Asking students to write exams to enter law school unconstitutional – Supreme Court
The Supreme Court has declared as unconstitutional the requirement by the General Legal Council (GLC) that persons seeking to enter the Ghana School of Law (GSL) needed to write and pass an entrance examination as well as go through a selection interview.
The court has therefore given the council six months to review LI 1296 which regulates admissions to the school, reports Graphic Online’s Seth J. Bokpe who was in court on Thursday afternoon.
In the unanimous decision, the court presided over by Justice Jones Dotse also directed the GLC to develop a quota system to admit students from the University of Ghana and other schools permitted to run the LLB programme.
Professor Stephen Kweku Asare, a United States-based Ghanaian lawyer, in October 2015 contended that the number of people who were admitted into the Ghana School of Law was woefully small considering the number of people who possessed LLB.
He therefore sought a declaration from the Supreme Court that the GLC’s imposition of entrance examination and interview requirements for the Professional Law Course violated Articles ll (7) 297 (d) 23, 296 (a) (b) and 18 (2) of the 1992 Constitution.

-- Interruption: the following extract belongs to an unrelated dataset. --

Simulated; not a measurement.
{"subject": "Diffusion of one Ru adatom on one layer of pseudomorphic Ag on W(110)", "series": ["Adatoms on one layer of pseudomorphic Ag on W(110), in which the adatom changes", "Ru adatoms on W(110), with a pseudomorphic cap beneath them, in which the cap changes"], "substrate": "The cell has Ag₁₆W₄₈ and one adatom, in 10.95 × 10.95 Å at 109°, and is 22.2 Å high. It was cut from the bcc crystal (a = 3.162 Å in r²SCAN+rVV10), with close-packed rows along x, and its lowest 32 atoms are held. The added element's arrangement is a chosen model, begun on the sites that continue the metal's own stacking, and wasn't compared with others, such as mixed, clustered or misfitted ones. The clean slab was relaxed in each semilocal method, also from one random shake, after which it distorted by up to 0.31 Å in PBEsol (which lowers the cell by 0.06 eV) and by up to 0.29 Å in RPBE (which lowers the cell by 0.02 eV). Each method keeps its own lowest structure, and the others' began from r²SCAN+rVV10's. No other reconstruction was tried, whatever the real face does.", "method": {"r²SCAN+rVV10": "Plane-wave PAW in the DFT code, with a cutoff of 450 eV (the middle of a smooth one), 3 × 3 k-points centred on Γ, Gaussian smearing of 0.15 eV extrapolated to zero, and a dipole correction. Spin is collinear, with a free moment. Each site and saddle is converged to 0.03 eV/Å on DFT's own forces, and each saddle's DFT curvature along its path is negative or nearly zero, unless a doubt says otherwise. Forces had an SCF tolerance of 1e-6 eV an atom, which is looser than the default. Each energy had the default, and the program's search for lower electronic states.", "PBEsol": "Converged in the same way at its own lattice constant (-0.2%), with a cutoff of 420 eV. Its points began at r²SCAN+rVV10's, and it had no search of its own for other sites or paths.", "RPBE": "Converged in the same way at its own lattice constant (+1.1%), with a cutoff of 420 eV. Its points began at r²SCAN+rVV10's, and it had no search of its own for other sites or paths.", "search": "The learned potential PET-MAD-S v1.6.0 and then PET-OMat-S v1.0.0, corrected to this case's 24 r²SCAN+rVV10 points, proposed the structures. From 6 unlike places it found 1 site and traced 2 paths between sites, and 3 exchanges with one surface atom, of which DFT followed the lowest if it came within about 0.6 eV of the hops. Every energy here is DFT's, but which sites a saddle joins, and the stability of each point in other directions, rest on that corrected potential.", "left_out": "The energies have no zero-point or thermal part, and no spin–orbit coupling. The cell is neutral, and the surface has no defects but those named."}, "known_errors": ["No measurement on a strained, capped, alloyed or partly covered metal was compared. Against 84 (of 87, as 1 gave no value and 2 had not ended) measured barriers on flat faces, mostly of metals, r²SCAN+rVV10's median error is 28% (0.08 eV), more often too high than too low, which misses our mark of 20%. Between cases that share an adatom or a substrate and differ by over 0.1 eV, it has the right order in 159 of 176 pairs, with a mean error of 48% of the mean difference. The measurements have errors too, and those of different laboratories sometimes differ severalfold. On the 64 that all three have, the median errors are 26% in r²SCAN+rVV10, 27% in PBEsol and 19% in RPBE.", "Against 26 measured adsorption energies of metal atoms, nearly all on metals, r²SCAN+rVV10's median error is 26% (0.53 eV; always guessing the measured median gives 15%), and it binds too strongly in 21. That misses our mark of 10%.", "A harder search from other starts, begun on another potential, was made for 23 random cases of this sort (1 slower one had not ended, and may do worse). It changed none of 30 barriers by over 0.03 eV, and 2 more had a value in only one of the searches. Rearranged structures are only met by chance, and it met one over 0.1 eV below the usual search's lowest in 1 of those cases. In one its lowest site was 1.6 eV (20%) higher.", "In 15 random cases on flat metals, two more layers with a finer k-mesh and more vacuum changed barriers by a mean of 0.01 eV (2% of their mean size) and at most 0.03 eV, and adsorption energies by a mean of 0.04 eV (1% or less of their mean size) and at most 0.14 eV. In 1 case the larger cell gave no barrier. In one more the two cells' lowest sites were unlike structures, 2.8 eV apart.", "In 11 random cases on flat metals, a wider cell changed barriers by a mean of 0.01 eV (3% of their mean size) and at most 0.07 eV, and adsorption energies by a mean of 0.04 eV (1% of their mean size) and at most 0.11 eV. In one more the two cells' lowest sites were unlike structures, 1.1 eV apart."], "meanings": "An adsorption energy is from the clean slab and the free atom, and is negative where the atom binds. A barrier for hopping is the highest saddle on the lowest route that was found from the adatom's lowest site to a copy of it, less that site's energy. A structure counts as rearranged, and not as a site, if an atom of the slab has left its place, or if the adatom lies over 2 Å below where it would touch the slab from above (by covalent radii). In an exchange the adatom takes a surface atom's place, and that atom becomes the adatom. Its barrier also counts from the lowest site.", "doubts": ["Some of these results are doubtful; see the notes after them."], "energies_eV": {"barrier for hopping, in the easiest direction": {"r²SCAN+rVV10": 0.279, "PBEsol": 0.379, "RPBE": 0.231}, "barrier for exchange with a surface atom": {"r²SCAN+rVV10": 0.793, "PBEsol": 0.837, "RPBE": 0.44}, "adsorption energy": {"r²SCAN+rVV10": -3.213, "PBEsol": -3.734, "RPBE": -2.46}, "energy after an exchange, from the adatom's lowest site": {"r²SCAN+rVV10": -3.115}}, "agreement_between_methods": ["The barrier for hopping spans 0.148 eV among these 3 methods, or 50% of their mean size.", "The adsorption energy spans 1.274 eV among these 3 methods, or 41% of their mean size.", "Of the easiest hop and exchange, the easiest hop is lower in r²SCAN+rVV10, PBEsol and RPBE.", "They agree on the sign of each energy that more than one of them gives."], "rates_per_second": {"about": "At 25, 100, 250 and 400 °C, for crossing one copy of that saddle from the site that its barrier counts from, by transition-state theory with no tunnelling or recrossing. Every method takes r²SCAN+rVV10's prefactors, which treat the adatom alone, on a held slab, as a quantum harmonic oscillator. The prefactors haven't been checked against measurements, and an error of 0.1 eV in a barrier changes a rate 49-fold at 25 °C and 5.6-fold at 400 °C.", "hopping, in the easiest direction": {"prefactor": "2.2e12, 2.2e12, 2.2e12, 2.2e12 (from vibrations of 2.2, 3.1 and 4.3 THz at the site, and 2.8 and 4.6 THz across the saddle)", "r²SCAN+rVV10": "4.3e7, 3.8e8, 4.6e9, 1.8e10", "PBEsol": "8.8e5, 1.7e7, 5.0e8, 3.2e9", "RPBE": "2.8e8, 1.7e9, 1.3e10, 4.2e10", "fastest_over_slowest": "3.2e2, 1.0e2, 27, 13"}, "exchange with a surface atom": {"prefactor": "2.2e12, 2.2e12, 2.2e12, 2.2e12 (assumed to be that for hopping in the easiest direction, so these rates may be tenfold off or more)", "r²SCAN+rVV10": "8.8e-2, 4.4e1, 5.1e4, 2.6e6", "PBEsol": "1.6e-2, 1.1e1, 1.9e4, 1.2e6", "RPBE": "8.2e4, 2.6e6, 1.3e8, 1.1e9", "fastest_over_slowest": "5.1e6, 2.3e5, 6.7e3, 9.4e2"}}, "routes_in_r²SCAN+rVV10": {"barrier for hopping, in the easiest direction": "Routes of this height span the whole plane. On the corrected potential one of them has 1 move, of 2.7 Å, and advances by (-2.7, 0.0) Å.", "barrier for exchange with a surface atom": "On the corrected potential the Ag atom that is pushed out ends 2.7 Å from where the adatom was, along [001]."}, "sites_and_saddles_in_r²SCAN+rVV10": {"lowest site": {"place": "a long bridge (the lattice's own site)", "nearest_neighbours_A": "2 Ag at 2.63, 2 Ag at 2.81", "height_over_the_clean_slab's_outermost_atom_A": 1.91, "most_displaced_atom_of_the_slab": "Ag, by 0.28 Å", "adatom's_Bader_charge_e": 0.12, "adatom's_Hirshfeld_moment_muB": 2.69, "cell's_moment_muB": 2.24, "change_in_the_work_function_eV": -0.22, "atoms_around_the_adatom_A": "Ru 0.00 0.00 0.00; Ag 1.00 1.43 -1.97; Ag -1.01 -1.42 -1.97; Ag 1.73 -1.22 -1.85; Ag -1.74 1.23 -1.83; W -0.14 0.10 -4.29"}, "saddle of the hop": {"energy_over_the_lowest_site_eV": 0.279, "place": "a short bridge", "nearest_neighbours_A": "2 Ag at 2.60, 1 Ag at 3.06, 1 Ag at 3.07", "height_over_the_clean_slab's_outermost_atom_A": 2.02, "most_displaced_atom_of_the_slab": "Ag, by 0.25 Å", "adatom's_Bader_charge_e": 0.12, "adatom's_Hirshfeld_moment_muB": 2.76, "cell's_moment_muB": 2.2, "change_in_the_work_function_eV": -0.28, "rough_curvature_along_the_path_eV_per_A2": -0.16, "adatom's_share_of_that_motion": 0.9, "atoms_around_the_adatom_A": "Ru 0.00 0.00 0.00; Ag -1.45 0.07 -2.15; Ag 1.45 -0.09 -2.15; Ag 0.40 2.41 -1.84; Ag -0.40 -2.42 -1.84; Ag -2.33 2.67 -2.00; Ag 2.32 -2.68 -2.00"}, "saddle of the exchange": {"energy_over_the_lowest_site_eV": 0.793, "nearest_neighbours_A": "1 Ag at 2.63, 1 Ag at 2.65, 2 Ag at 2.68", "height_over_the_clean_slab's_outermost_atom_A": 1.76, "most_displaced_atom_of_the_slab": "Ag, by 2.05 Å, with its neighbours 1 Ru at 2.63, 1 Ag at 2.72, 2 Ag at 2.74 Å", "adatom's_Bader_charge_e": 0.14, "adatom's_Hirshfeld_moment_muB": 2.7, "cell's_moment_muB": 2.37, "change_in_the_work_function_eV": -0.13, "rough_curvature_along_the_path_eV_per_A2": -0.42, "adatom's_share_of_that_motion": 0.34, "atoms_around_the_adatom_A": "Ru 0.00 0.00 0.00; Ag -1.50 -2.16 -0.10; Ag 1.10 1.55 -1.85; Ag -1.63 1.19 -1.77; Ag 1.67 -1.14 -1.77; Ag -3.45 -1.21 -1.78; Ag 0.03 -3.67 -1.79; W 0.02 0.13 -4.12"}, "end of the exchange": {"energy_over_the_lowest_site_eV": -3.115, "nearest_neighbours_A": "1 W at 2.45, 1 W at 2.46, 1 Ag at 2.67, 1 W at 2.69, 2 Ag at 2.77", "height_over_the_clean_slab's_outermost_atom_A": -0.5, "most_displaced_atom_of_the_slab": "Ag, by 2.25 Å, with its neighbours 1 Ru at 2.67, 1 Ag at 2.77, 1 Ag at 2.88, 1 Ag at 2.90 Å", "place": "in the place of the atom that it pushed out", "adatom's_Bader_charge_e": -0.5, "adatom's_Hirshfeld_moment_muB": 0.0, "change_in_the_work_function_eV": -0.17, "atoms_around_the_adatom_A": "Ru 0.00 0.00 0.00; W -1.15 -1.13 -1.84; W 0.69 1.48 -1.84; Ag -0.67 -0.94 2.41; W 1.61 -1.13 -1.83; Ag 0.89 -2.55 0.60; Ag -2.71 0.00 0.58; Ag 2.72 -0.01 0.58; Ag -0.92 2.57 0.52; W -2.06 1.45 -1.86; Ag 1.82 2.58 0.54; Ag -1.86 -2.61 0.54; W -0.22 0.16 -4.05; W -0.23 -3.71 -1.85; W 3.43 1.45 -1.85"}}, "clean_surface": {"work_function_eV": {"r²SCAN+rVV10": 4.54, "PBEsol": 4.6, "RPBE": 4.26}, "top_layer's_d_band_centre_from_the_Fermi_level_eV": {"r²SCAN+rVV10": {"Ag": -4.52}}}, "free_atom": {"moment_muB": {"r²SCAN+rVV10": 4.0, "PBEsol": 4.0, "RPBE": 4.0}}, "notes_on_the_results": {"doubts": ["The clean slab takes another structure in PBEsol and RPBE than in r²SCAN+rVV10, so their values are for unlike surfaces."]}, "run_times": ["r²SCAN+rVV10 relaxation of a bulk metal in the DFT code (1 atoms): 9 s on 8 vCPUs (AMD EPYC).", "r²SCAN+rVV10 relaxation of a clean slab (64 atoms): 384 s on 16 vCPUs (AMD EPYC).", "search for sites and paths on the learned potential PET-MAD-S v1.6.0 (65 atoms): 172 s on 8 vCPUs (Intel Xeon).", "r²SCAN+rVV10 single points that steer the search in the DFT code, 6 runs (65 atoms): 211 to 924 s each on 16 vCPUs (AMD EPYC, Intel Xeon, Intel Xeon 6975P-C).", "search for sites and paths on the learned potential PET-OMat-S v1.0.0, corrected to the DFT points so far, 4 runs (65 atoms): 187 to 299 s each on 8 vCPUs (AMD EPYC, Intel Xeon).", "r²SCAN+rVV10 points that settle a minimum, and its search for lower states, in the DFT code, 3 runs (65 atoms): 437 to 1,521 s each on 16 vCPUs (AMD EPYC, AMD EPYC 9755, Intel Xeon).", "r²SCAN+rVV10 points that settle a saddle, and its search for lower states, in the DFT code, 2 runs (65 atoms): 599 to 823 s each on 16 vCPUs (AMD EPYC, Intel Xeon).", "r²SCAN+rVV10 single point of a clean slab, with the search for lower states, in the DFT code (64 atoms): 470 s on 16 vCPUs (AMD EPYC).", "r²SCAN+rVV10 states of a free atom in the DFT code (1 atoms): 40 s on 8 vCPUs (AMD EPYC).", "r²SCAN+rVV10 single points for the adatom's vibrations in the DFT code, 2 runs (65 atoms): 660 to 1,803 s each on 16 vCPUs (AMD EPYC, Intel Xeon).", "PBEsol relaxation of a bulk metal in the DFT code (1 atoms): 8 s on 8 vCPUs (AMD EPYC).", "PBEsol relaxation of a clean slab, 2 runs (64 atoms): 21 to 218 s each on 16 vCPUs (AMD EPYC).", "PBEsol single point of a clean slab, with the search for lower states, in the DFT code (64 atoms): 942 s on 16 vCPUs (Intel Xeon).", "PBEsol states of a free atom in the DFT code (1 atoms): 14 s on 8 vCPUs (AMD EPYC).", "PBEsol points that settle a minimum, and its search for lower states, in the DFT code (65 atoms): 897 s on 16 vCPUs (AMD EPYC).", "PBEsol points that settle a saddle, and its search for lower states, in the DFT code, 2 runs (65 atoms): 376 to 816 s each on 16 vCPUs (AMD EPYC, Intel Xeon).", "RPBE relaxation of a bulk metal in the DFT code (1 atoms): 7 s on 8 vCPUs (AMD EPYC).", "RPBE relaxation of a clean slab, 2 runs (64 atoms): 26 to 235 s each on 16 vCPUs (AMD EPYC).", "RPBE single point of a clean slab, with the search for lower states, in the DFT code (64 atoms): 835 s on 16 vCPUs (Intel Xeon).", "RPBE states of a free atom in the DFT code (1 atoms): 16 s on 8 vCPUs (AMD EPYC).", "RPBE points that settle a minimum, and its search for lower states, in the DFT code (65 atoms): 610 s on 16 vCPUs (AMD EPYC).", "RPBE points that settle a saddle, and its search for lower states, in the DFT code, 2 runs (65 atoms): 970 to 1,183 s each on 16 vCPUs (AMD EPYC)."]}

He sought a declaration that that the GLC’S exclusion of persons who have qualified under Regulation 2 of L1 1296 from pursuing the Professional law course violated Article ll (7)297 (d), 23, and 296 (a) and (b) of the Constitution and therefore prayed the court for an order directed at the GLC to specify within 60 days; alternative places and modes of instructions that would afford all persons meeting the requirement of Regulation 2 of Ll 1296 an opportunity to pursue the profession component of legal education, the completion of which entitles them to take the qualifying certificate examinations as determined by the GLC.